[[ SOURCE EXTRACT, beginning ]]

But the other school sees nothing but these things. It thinks it exhausts the essence of this Culture, alien as it is to ours, by treating the Greeks as simply equivalent, and it obtains its conclusions by means of simple factual substitutions, ignoring altogether the Classical soul. That there is not the slightest inward correlation between the things meant by “Republic,” “freedom,” “property” and the like then and there and the things meant by such words here and now, it has no notion whatever. It makes fun of the historians of the age of Goethe, who honestly expressed their own political ideals in classical history forms and revealed their own personal enthusiasms in vindications or condemnations of lay-figures named Lycurgus, Brutus, Cato, Cicero, Augustus—but it cannot itself write a chapter without reflecting the party opinion of its morning paper.
It is, however, much the same whether the past is treated in the spirit of Don Quixote or in that of Sancho Panza. Neither way leads to the end. In sum, each school permits itself to bring into high relief that part of the Classical which best expresses its own views—Nietzsche the pre-Socratic Athens, the economists the Hellenistic period, the politicians Republican Rome, poets the Imperial Age.

[[ SOURCE EXTRACT, end ]]

--- ASSIGNMENT ---
According to the passage above on views of the Classical past, which period do the economists bring into high relief?

[[ DATA FOR REVIEW, beginning ]]

hexagonal Ru (space group No. 194), unsupported Ø 0.94 nm nanowire with [10-10] axial orientation, made, 24 atoms per repeat, 300 K, current along the wire / PBEsol + non-self-consistent spin-orbit coupling on rescaled r2SCAN geometries (remark: not checked against measurements; functionals differ widely on its moments) / ballistic-limit conductance (chemical potential shift Δμ = -0.2 eV) 5.42 G₀ / ballistic-limit conductance (chemical potential shift Δμ = -0.1 eV) 5.97 G₀ / ballistic-limit conductance (chemical potential shift Δμ = +0.1 eV) 6.16 G₀ / ballistic-limit conductance (chemical potential shift Δμ = +0.2 eV) 4.85 G₀
hexagonal TaN (space group No. 187), unsupported Ø 0.99 nm nanowire with [10-10] axial orientation, made, 36 atoms per repeat, as Ta18N18, 300 K, current along the wire / RPBE on rescaled r2SCAN geometries (remark: not checked against measurements; another spin state competes) / ballistic-limit conductance (chemical potential shift Δμ = -0.2 eV) 3.50 G₀ / ballistic-limit conductance (chemical potential shift Δμ = -0.1 eV) 1.93 G₀ / ballistic-limit conductance (chemical potential shift Δμ = +0.1 eV) 2.41 G₀ / ballistic-limit conductance (chemical potential shift Δμ = +0.2 eV) 2.64 G₀
tetragonal TaAs (space group No. 109), unsupported Ø 1.28 nm nanowire with [110] axial orientation, made, 36 atoms per repeat, as Ta18As18, 300 K, current along the wire / DFT-r2SCAN (remark: not checked against measurements; partly reconstructed from the ideal cut; the k-mesh may miscount a channel) / ballistic-limit conductance (chemical potential shift Δμ = -0.2 eV) 4.92 G₀ / ballistic-limit conductance (chemical potential shift Δμ = -0.1 eV) 4.35 G₀ / ballistic-limit conductance (chemical potential shift Δμ = +0.1 eV) 4.01 G₀ / ballistic-limit conductance (chemical potential shift Δμ = +0.2 eV) 3.06 G₀

Calculated properties

Formula & Symmetry & System & Theory & Remark & Result \\
\hline
SiCl$_4$ on fluorinated r-SnO$_2$(110) with terminal and bridging F densities of 4.7 and 4.7 nm⁻² & - & coverage 0.78 per nm², reacted: split into SiFCl3 (with F from the surface, unbound) and Cl (on Sn), 1 Si-Cl bond opened & r2SCAN+rVV10 & not checked against measurements; depends on the slab's thickness; other products may be lower & adsorption energy of the reacted state relative to the gas-phase molecule (negative if exothermic) -1.22 eV \\
Au substitutional at the S site of freestanding single-layer 1T-SnS$_2$ & - & - & HSE06 hybrid DFT & depends on the cell's size; such values missed their lab check & acceptor ionization energy (1-/0) 2.55 eV; trap depth E$_c$ − E$_t$ (1-/0) -0.02 eV; ε(0/-1) vs. vacuum -4.89 eV \\
amorphous oxide of In and Ga in the atomic ratio 3:1 & - & O atom (neighbours Ga at 1.81 Å (which has 4 O), Ga at 1.99 Å (5 O), In at 2.10 Å (6 O)), defect-free, melt-quenched sample 2, broadened by 1 eV, energy scale aligned to the experimental peak of ZnO & r2SCAN with half a core hole & not checked against measurements; a learned potential made the glass & O K-edge absorption cross section at the 1st of 3 peaks 0.92 Mb; σ$_{peak}$ (O K-edge, 2nd of 3 peaks) 0.88 Mb; oxygen K-edge X-ray absorption cross section at peak 3 of 3 0.99 Mb \\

[[ DATA FOR REVIEW, end ]]

--- REPLY TO THE EXERCISE ---
The Hellenistic period.